What you have to do: Tally the lines below that contain "meta". The number is the whole answer.

(Dataset records begins)

DFT (PBEsol) predicts that PdIn (P6/mmm) (remark: without LO-TO splitting) has a maximum zone-center phonon frequency (no LO-TO splitting) of 232 cm-1.

DFT (PBEsol) predicts that Ca2CdAl7 (P4mm) (remark: without LO-TO splitting) has a maximum zone-center phonon frequency (no LO-TO splitting) of 405 cm-1.

optB88-vdW predicts that TiRuNiAl (F-43m) (remark: without LO-TO splitting) has a maximum zone-center phonon frequency (no LO-TO splitting) of 310 cm-1.

r2SCAN meta-GGA predicts that BaNiRhP2 (I-4m2) (remark: without LO-TO splitting) has a maximum zone-center phonon frequency (no LO-TO splitting) of 363 cm-1.

DFT (PBEsol) gives Ti4ZrN4 (I4/m) (biaxially strained by -1.5% in the (001) plane) (remark: without LO-TO splitting) a maximum zone-center phonon frequency (no LO-TO splitting) of 622 cm-1.

PET-OMAD-S (machine-learned potential) gives LaTaSi (P4/nmm) (remark: without LO-TO splitting) a maximum zone-center phonon frequency (no LO-TO splitting) of 317 cm-1.

GAM gives Mo3Al5 (Cmmm) (remark: without LO-TO splitting) a maximum zone-center phonon frequency (no LO-TO splitting) of 417 cm-1.

r2SCAN+rVV10 predicts that InGeS (R-3m) (remark: without LO-TO splitting) has a maximum zone-center phonon frequency (no LO-TO splitting) of 293 cm-1.

HSE06 hybrid DFT predicts that Mg2TaPt3 (P4/mmm) (remark: without LO-TO splitting) has a maximum zone-center phonon frequency (no LO-TO splitting) of 295 cm-1.

Hartree-Fock predicts that CsCd2BO3BrCl (R3) (remark: without LO-TO splitting) has a maximum zone-center phonon frequency (no LO-TO splitting) of 1310 cm-1.

DFT (PBEsol) gives MoNiAs (P-62m) (remark: without LO-TO splitting) a maximum zone-center phonon frequency (no LO-TO splitting) of 303 cm-1.

DFT (PBEsol) gives BeZn3Te4 (P-4m2) (+2.4% biaxial strain in the (100) plane, other dimensions held) (remark: without LO-TO splitting) a maximum zone-center phonon frequency (no LO-TO splitting) of 439 cm-1.

r2SCAN meta-GGA gives ScInW2O8 (P-3m1) (at 8 GPa) (remark: without LO-TO splitting) a maximum zone-center phonon frequency (no LO-TO splitting) of 1063 cm-1.

r2SCAN meta-GGA predicts that ScSi2TaO8 (I-4m2) (remark: without LO-TO splitting) has a maximum zone-center phonon frequency (no LO-TO splitting) of 1049 cm-1.

r2SCAN meta-GGA predicts that InAl6P6As (R3m) (on the lattice of GaAl6P6As) (remark: without LO-TO splitting) has a maximum zone-center phonon frequency (no LO-TO splitting) of 500 cm-1.

DFT (PBEsol) gives MgNi2Al (P4/mmm) (under uniaxial strain of +2.25% in the [110] direction) (remark: without LO-TO splitting) a maximum zone-center phonon frequency (no LO-TO splitting) of 331 cm-1.

PET-MAD-S 1.6 (machine-learned potential) predicts that ordered In0.4Ga0.2Al0.4As (R3m) (remark: without LO-TO splitting) has a maximum zone-center phonon frequency (no LO-TO splitting) of 374 cm-1.

PET-OMat-S (machine-learned potential) gives NbRhCo4 (F-43m) (remark: without LO-TO splitting) a maximum zone-center phonon frequency (no LO-TO splitting) of 357 cm-1.

r2SCAN meta-GGA predicts that ZrNi6Al (P4/mmm) (remark: without LO-TO splitting) has a maximum zone-center phonon frequency (no LO-TO splitting) of 340 cm-1.

PET-MAD-S 1.6 (machine-learned potential) predicts that LiCuP2 (C2/m) (remark: without LO-TO splitting) has a maximum zone-center phonon frequency (no LO-TO splitting) of 482 cm-1.

PET-MAD-S 1.6 (machine-learned potential) gives NbTa2MoB4 (Amm2) (remark: without LO-TO splitting) a maximum zone-center phonon frequency (no LO-TO splitting) of 639 cm-1.

r2SCAN meta-GGA gives ordered BeS0.5Se0.5 (P-4m2) (pressure: 4.5 GPa) (remark: without LO-TO splitting) a maximum zone-center phonon frequency (no LO-TO splitting) of 660 cm-1.

DFT (PBEsol) predicts that Cd3BAsO3 (P63/mmc) (remark: without LO-TO splitting) has a maximum zone-center phonon frequency (no LO-TO splitting) of 1266 cm-1.

MACE-MPA-0 (machine-learned potential) predicts that ordered ZnS0.4Se0.4Te0.2 (R3m) (remark: without LO-TO splitting) has a maximum zone-center phonon frequency (no LO-TO splitting) of 306 cm-1.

DFT results

We ran DFT-LDA on CsF$_6$KMo [F$\bar{4}$3m] (ε_[111] = +1.6%, uniaxial) and found that its cell length a is 8.477 Å, its volumetric mass density is 4.166 g/cm^3, its mean nearest-neighbour (NN) spacing is 2.174 Å, its shortest F–neighbor distance in the first coordination shell is 1.943 Å, its largest F–ligand distance in the first coordination shell is 1.944 Å and its average lateral strain is -0.545 %.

(Dataset records ends)

Output below: 6